Last week I had the pleasure of attending a screening here in the city of the new movie Petersburg, held at the great Chicago Filmmakers up in the Andersonville neighborhood. The film is the latest to be produced by this really intriguing organization in Chicago called Split Pillow; they're basically a non-profit in the city that exists to help unsigned, experimental, and other underground filmmakers. The core of their activities for the six years they've been together has been a massive collaborative project and mini-festival each Memorial Day weekend called "The Challenge;" as the group has gotten bigger and better-funded, they've also begun producing individual movies shot and edited here in the Chicago area.
Petersburg itself, by the way, is pretty great indeed; a group project very similar in both tone and style to the "mumblecore" films highlighted here two weeks ago, it is in fact a modern retelling of the infamous Russian Revolution novel St.
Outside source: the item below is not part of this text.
192 atoms. HSE06's and PBEsol's are those, plus the method's own difference from r²SCAN in 72 atoms. Each supercell has one k-point, away from Γ, and a cutoff of 420 eV. The dipoles' long-range part has VASP's Born charges in PBEsol, and the electronic permittivity in r²SCAN from our DFT code. It's multiplied by 1.05 in HSE06 and 0.91 in PBEsol, as fitted to their distant force constants.", "Its third- and fourth-order constants were fitted to the forces in small, randomly shaken supercells, in r²SCAN and in PBEsol. HSE06 has no fit of its own. It takes r²SCAN's, with the third order multiplied by 0.99, the ratio of the two methods' cubic forces in one shaken supercell.", "The conductivity is the lattice's alone, with three-phonon, four-phonon and natural isotope scattering, and is a mean over directions unless one is named. Relaxation times were summed over 10,935 wavevectors, with a correction of ours for the longer waves that this mesh misses. That takes the crystal's own rates to fall as the square of the frequency. Against a mesh four times as fine near Γ, in r²SCAN, it put pure Si's conductivity 3% too high, and a strong scatterer's there 8% too high at 1e20 per cm³ and 15 to 19% at 1e21. What the full solution of the Boltzmann equation adds to them was taken as a ratio from 2,025 wavevectors, and the tunnelling between branches was added."], "known_error": "This method missed our pass mark against measurements at 300 K. For 11 impurities that give few free carriers, r²SCAN's added thermal resistivity is typically off by a factor of 1.6, either way, where the mark was 1.5. The worst is off by 2.8, and the conductivity itself typically by 16%. Of 21 pairs of their samples that differ clearly, 16 are in the right order. A twelfth impurity gave no result. It's much worse for dopants that give free carriers. For five in Si, 3C-SiC and GaN, the measured added resistivity is typically four times r²SCAN's, and can be far more, probably because the carriers' own scattering is left out. So these values aren't those of a crystal with that many free carriers. The change in the force constants is cut off beyond the nearest atoms, in every method alike. Against r²SCAN's own forces for a frozen sound wave, on ten dopants, that put the bonds' part of the scattering off by about 10% in the middle of the acoustic band, and by a typical factor of 1.5 (2.7 at worst) at the lowest frequencies tested, either way. Against published calculations of 12 defects, r²SCAN's added resistivity is within 35% for nine. For three shallow dopants it's about two to five times smaller than theirs, which we haven't explained."}, "results": {"r²SCAN": {"mean_conductivity_at_300_K_without_free_carriers_W_per_m_K": {"pure": 240, "1e17 per cm³": 240, "1e18 per cm³": 237, "1e19 per cm³": 214, "1e20 per cm³": 132, "1e21 per cm³": 49.1}, "defects_per_cm3_that_lower_it_by": {"a tenth": 8.8e+18, "half": 1.3e+20}, "with_1e20_defects_per_cm3": {"fall_at_300_K_percent": 45, "added_thermal_resistivity_at_300_K_m_K_per_kW": 3.4, "conductivity_at_300_K_with_part_of_the_scattering_W_per_m_K": {"the change of mass alone": 163, "the change of the bonds alone": 129}, "other_conductivities_W_per_m_K": {"across c, at 300 K": {"pure": 240, "with_defects": 134}, "along c, at 300 K": {"pure": 241, "with_defects": 130}, "at 200 K": {"pure": 399, "with_defects": 198}, "at 400 K": {"pure": 171, "with_defects": 101}, "at 600 K": {"pure": 107, "with_defects": 70.6}, "with boundaries that limit free paths to 20 nm, at 300 K": {"pure": 21.3, "with_defects": 16.3}, "with boundaries that limit free paths to 100 nm, at 300 K": {"pure": 61.5, "with_defects": 36.4}, "with boundaries that limit free paths to 1000 nm, at 300 K": {"pure": 148, "with_defects": 73.5}}, "below_which_half_of_the_heat_is_carried_by_relaxation_times_at_300_K": {"frequency_THz": {"pure": 3.4, "with_defects": 2.2}, "free_path_nm": {"pure": 360, "with_defects": 720}}, "mean_scattering_rates_of_phonons_at_300_K_per_ns": {"1 THz": {"by_the_defects": 0.089, "by_their_mass_alone": 0.035, "by_their_bonds_alone": 0.056, "in_the_pure_crystal": 1.2}, "1.5 THz": {"by_the_defects": 0.44, "by_their_mass_alone": 0.17, "by_their_bonds_alone": 0.29, "in_the_pure_crystal": 2.2}, "2 THz": {"by_the_defects": 1.3, "by_their_mass_alone": 0.51, "by_their_bonds_alone": 0.98, "in_the_pure_crystal": 3.8}, "3 THz": {"by_the_defects": 6.6, "by_their_mass_alone": 2.3, "by_their_bonds_alone": 8.7, "in_the_pure_crystal": 12}, "4 THz": {"by_the_defects": 27, "by_their_mass_alone": 7.1, "by_their_bonds_alone": 93, "in_the_pure_crystal": 30}, "6 THz": {"by_the_defects": 66, "by_their_mass_alone": 45, "by_their_bonds_alone": 67, "in_the_pure_crystal": 27}}}, "resonance": "no clear one up to 8 THz, below which over 90% of the pure crystal's heat is carried", "the_guest's_neighbours": [{"to": "3 N", "distance_Å": 2.03, "stretching_constant_eV_per_Å2": 2.1}, {"to": "1 N", "distance_Å": 2.04, "stretching_constant_eV_per_Å2": 1.7}], "Ga's_neighbours_in_the_pure_crystal": [{"to": "4 N", "distance_Å": 1.95, "stretching_constant_eV_per_Å2": 8.2}], "principal_stiffnesses_against_moving_that_atom_alone_eV_per_Å2": {"Li": [5.5, 6.1, 6.1], "Ga in the pure crystal": [18.7, 19.2, 19.2]}}, "HSE06": {"mean_conductivity_at_300_K_without_free_carriers_W_per_m_K": {"pure": 239, "1e17 per cm³": 238, "1e18 per cm³": 236, "1e19 per cm³": 214, "1e20 per cm³": 135, "1e21 per cm³": 51.2}, "defects_per_cm3_that_lower_it_by": {"a tenth": 9.8e+18, "half": 1.4e+20}, "with_1e20_defects_per_cm3": {"fall_at_300_K_percent": 43, "added_thermal_resistivity_at_300_K_m_K_per_kW": 3.2, "conductivity_at_300_K_with_part_of_the_scattering_W_per_m_K": {"the change of mass alone": 167, "the change of the bonds alone": 130}, "other_conductivities_W_per_m_K": {"across c, at 300 K": {"pure": 241, "with_defects": 138}, "along c, at 300 K": {"pure": 233, "with_defects": 131}, "at 200 K": {"pure": 401, "with_defects": 204}, "at 400 K": {"pure": 169, "with_defects": 103}, "at 600 K": {"pure": 105, "with_defects": 71.3}, "with boundaries that limit free paths to 20 nm, at 300 K": {"pure": 21.4, "with_defects": 16.4}, "with boundaries that limit free paths to 100 nm, at 300 K": {"pure": 60.8, "with_defects": 36.5}, "with boundaries that limit free paths to 1000 nm, at 300 K": {"pure": 144, "with_defects": 73.7}}, "below_which_half_of_the_heat_is_carried_by_relaxation_times_at_300_K": {"frequency_THz": {"pure": 3.3, "with_defects": 2.2}, "free_path_nm": {"pure": 390, "with_defects": 820}}, "mean_scattering_rates_of_phonons_at_300_K_per_ns": {"1 THz": {"by_the_defects": 0.086, "by_their_mass_alone": 0.033, "by_their_bonds_alone": 0.054, "in_the_pure_crystal": 1.2}, "1.5 THz": {"by_the_defects": 0.42, "by_their_mass_alone": 0.16, "by_their_bonds_alone": 0.28, "in_the_pure_crystal": 2.2}, "2 THz": {"by_the_defects": 1.3, "by_their_mass_alone": 0.49, "by_their_bonds_alone": 0.96, "in_the_pure_crystal": 3.8}, "3 THz": {"by_the_defects": 6.4, "by_their_mass_alone": 2.2, "by_their_bonds_alone": 9.0, "in_the_pure_crystal": 12}, "4 THz": {"by_the_defects": 25, "by_their_mass_alone": 6.6, "by_their_bonds_alone": 99, "in_the_pure_crystal": 30}, "6 THz": {"by_the_defects": 65, "by_their_mass_alone": 42, "by_their_bonds_alone": 68, "in_the_pure_crystal": 29}}}, "resonance": "no clear one up to 8 THz, below which over 90% of the pure crystal's heat is carried", "the_guest's_neighbours": [{"to": "3 N", "distance_Å": 2.02, "stretching_constant_eV_per_Å2": 1.9}, {"to": "1 N", "distance_Å": 2.05, "stretching_constant_eV_per_Å2": 1.6}], "Ga's_neighbours_in_the_pure_crystal": [{"to": "3 N", "distance_Å": 1.94, "stretching_constant_eV_per_Å2": 8.1}, {"to": "1 N", "distance_Å": 1.95, "stretching_constant_eV_per_Å2": 7.6}], "principal_stiffnesses_against_moving_that_atom_alone_eV_per_Å2": {"Li": [5.3, 5.9, 5.9], "Ga in the pure crystal": [18.4, 19.4, 19.4]}}, "PBEsol": {"mean_conductivity_at_300_K_without_free_carriers_W_per_m_K": {"pure": 224, "1e17 per cm³": 224, "1e18 per cm³": 222, "1e19 per cm³": 200, "1e20 per cm³": 125, "1e21 per cm³": 46.5}, "defects_per_cm3_that_lower_it_by": {"a tenth": 9.2e+18, "half": 1.4e+20}, "with_1e20_defects_per_cm3": 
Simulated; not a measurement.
{"material": "amorphous P₈Se₉₂", "nominal_atomic_percent": {"P": 8.0, "Se": 92.0}, "how_its_cells_were_made": "A learned potential (a NEP) cooled 6 melts of about 100 atoms (starting temperature 1200 K) at 0.7 K/ps, under 0.3 GPa, and another, PET-MAD, annealed them. VASP, in r²SCAN+rVV10 without spin, then relaxed each glass's atoms and volume at 0 K. The melts were cooled under a load, which was chosen to bring six trial glasses near their measured densities. So fast a quench leaves more disorder than a real glass has, and the composition may really crystallise or unmix.", "cell": "Number 4 of 6. One cell's values scatter about the glass's.", "atoms_in_the_cell": {"P": 8, "Se": 92}, "structure": {"method": "A learned potential's quench, last relaxed in r²SCAN+rVV10 by our DFT code.", "cubic_cell_side_angstrom": 14.509, "positions_angstrom": {"P": [[1.17, 13.52, 2.32], [0.24, 1.58, 0.38], [1.24, 5.38, 12.07], [13.2, 14.06, 7.07], [1.32, 10.4, 8.64], [6.23, 1.08, 2.94], [6.94, 1.84, 10.76], [7.92, 10.6, 0.39]], "Se": [[6.68, 8.77, 7.81], [5.61, 0.0, 4.81], [9.14, 5.07, 8.82], [7.27, 3.0, 3.47], [7.81, 9.17, 5.8], [12.06, 10.52, 5.37], [12.85, 7.32, 10.45], [2.24, 2.42, 4.68], [2.01, 8.11, 0.27], [3.21, 3.19, 14.16], [11.11, 0.25, 6.38], [3.26, 12.6, 2.65], [11.65, 9.17, 2.18], [0.15, 6.02, 2.88], [11.14, 13.73, 4.25], [7.55, 3.76, 11.88], [7.7, 8.71, 13.55], [7.63, 14.14, 6.05], [11.41, 12.16, 14.49], [6.16, 10.28, 4.55], [2.44, 11.77, 10.21], [14.23, 14.26, 4.98], [3.35, 5.25, 12.94], [6.78, 12.29, 7.31], [2.39, 10.24, 13.92], [3.2, 11.09, 5.95], [14.44, 8.11, 3.95], [5.86, 13.11, 9.31], [13.28, 13.23, 11.15], [10.09, 11.68, 4.61], [5.84, 10.95, 1.27], [9.25, 8.43, 9.84], [4.99, 7.07, 11.01], [0.08, 1.88, 12.61], [2.6, 10.62, 3.74], [13.99, 9.21, 11.23], [12.69, 0.49, 12.65], [4.08, 9.33, 10.66], [8.72, 6.87, 2.33], [5.64, 7.67, 14.02], [4.41, 1.08, 1.85], [6.27, 6.47, 7.8], [10.29, 5.43, 3.29], [7.92, 12.44, 13.52], [0.91, 3.97, 5.88], [4.81, 1.46, 11.52], [1.09, 11.78, 6.87], [14.47, 11.5, 1.92], [3.56, 13.43, 8.98], [8.83, 10.7, 10.28], [10.7, 7.48, 11.44], [11.73, 6.87, 6.33], [1.62, 14.27, 0.25], [9.05, 1.5, 3.93], [3.19, 7.78, 5.76], [4.79, 5.37, 2.23], [13.73, 11.71, 14.25], [5.78, 8.96, 2.58], [13.5, 1.52, 8.16], [11.24, 9.06, 7.01], [6.35, 2.79, 8.75], [13.69, 10.68, 9.37], [4.46, 10.27, 12.77], [9.87, 5.63, 5.6], [0.84, 0.86, 9.43], [10.71, 10.31, 13.26], [5.83, 6.1, 4.33], [13.72, 4.46, 4.34], [7.93, 0.01, 1.89], [7.48, 2.64, 13.94], [2.65, 2.13, 8.48], [10.32, 4.82, 14.25], [10.26, 11.98, 8.86], [11.55, 8.4, 0.04], [9.72, 2.59, 0.2], [3.81, 5.46, 5.3], [1.87, 0.38, 5.75], [1.41, 3.34, 1.15], [6.25, 13.7, 0.1], [4.1, 6.36, 8.94], [12.21, 4.45, 12.89], [3.42, 3.09, 10.47], [8.44, 3.03, 7.76], [6.23, 5.52, 0.44], [0.35, 7.08, 13.48], [1.46, 6.05, 10.0], [11.42, 4.62, 9.1], [9.39, 9.06, 2.93], [13.05, 1.39, 1.59], [11.1, 13.69, 10.13], [0.89, 7.77, 6.06], [11.6, 3.22, 10.98]]}}, "density": {"method": "The volume that VASP's r²SCAN+rVV10 gave after the learned potential's quench.", "known_error": "It was about 4% under the measured density in 32 chalcogenide glasses and films.", "g_per_cm3": 4.08}, "thermal_conductivity": {"method": "Calculated by the harmonic theory of Allen and Feldman, in r²SCAN+rVV10 without spin, by our plane-wave PAW DFT code. That relaxed the cell's atoms again at its volume, to 0.003 eV/Å, and found its force constants by perturbation theory, at 300 eV and Γ. They were interpolated to 4×4×4 wavevectors. The long-ranged forces of the Born charges are left out in this cell, where the filled and empty levels at that k-point, which may be a defect's, lie within 0.5 eV, and the levels there are smeared by 0.05 eV. A mode's diffusivity sums its couplings to the others by the heat flux, and we gave that sum's delta function a Gaussian's standard deviation of 0.35 meV, which is four spacings of the lower half of the modes. The modes have Bose–Einstein statistics, and the structure is frozen at every temperature. Anharmonicity, the long free paths of sound waves, any electrons' heat and a film's interfaces are left out.", "known_error": "It usually reads low, and it failed its check on changes. For about 35 chalcogenide glasses and films at room temperature, it gave a median of about 0.75 of the measured value, and 0.6 to 1.15 for eight in ten. Most bulk selenides read about 0.7, as did Ge₂Sb₂Te₅, the best-measured film, while one laboratory's films and two Te-rich glasses mostly read high. It followed the changes among bulk Ge–Ga–Se glasses, but among like tellurides it did worse than assuming none. Other temperatures are unchecked, and many such glasses soften or crystallise below 600 K.", "at_300_k_w_per_m_k": 0.131, "along_x_y_and_z_at_300_k_w_per_m_k": [0.127, 0.138, 0.128], "by_temperature_w_per_m_k": {"100 K": 0.122, "150 K": 0.127, "200 K": 0.129, "250 K": 0.13, "300 K": 0.131, "400 K": 0.132, "500 K": 0.132, "600 K": 0.132}}, "run_times": ["r²SCAN+rVV10 relaxation, perturbation theory and Allen–Feldman sums in our DFT code (100 atoms): 1,011 s on 16 vCPUs (AMD EPYC)."]}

Petersburg by Andrei Bely. (Bely, for those who don't know, is a rather obscure author in the West but beloved in his native Russia; no less than Vladimir Nabokov, for example, once declared St. Petersburg one of the four greatest novels of the 20th century.) It was incredibly smart of the filmmakers, I think, to adapt such a project to modern-day Chicago, because the parallels are strong and come unforced -- how Chicago, for example, has one of the most active and organized groups of revolutionary radical liberals in the entire United States right now, how things with Bush and his cronies these days eerily resemble Russia in the Tsarist era. When we watch the unshaven, overeducated white kids in Petersburg plotting terrorist attacks under the shade of Chicago's Haymarket Riot memorial, it is scarily easy to imagine such meetings actually taking place in the real world; add to this the interesting dynamic of one of the revolutionary's dads being part of the "Halliburton Thugs," so to speak, who has recently decided to run for national office himself, and you have yourself one very entertaining low-budget political thriller on your hands.
Anyway, Petersburg will be running at Chicago Filmmakers every Friday for the rest of the month; the location is 5243 N Clark, and screenings are at 8:30 pm and cost $8 to attend. Don't forget, Split Pillow is also hosting what undoubtedly promises to be a pretty fun fundraiser on October 25th, down at a private condo in the Loop with a patio that overlooks Millennium Park; I'll be there too, interviewing the group's founder Jason Stephens for a future episode of the CCLaP Podcast. The cost is $35 and more information can be found at the Split Pillow website. Do yourself a favor and go see Petersburg when you can; it's definitely a much better alternative on a Friday night than the crap Hollywood is mostly churning out these days.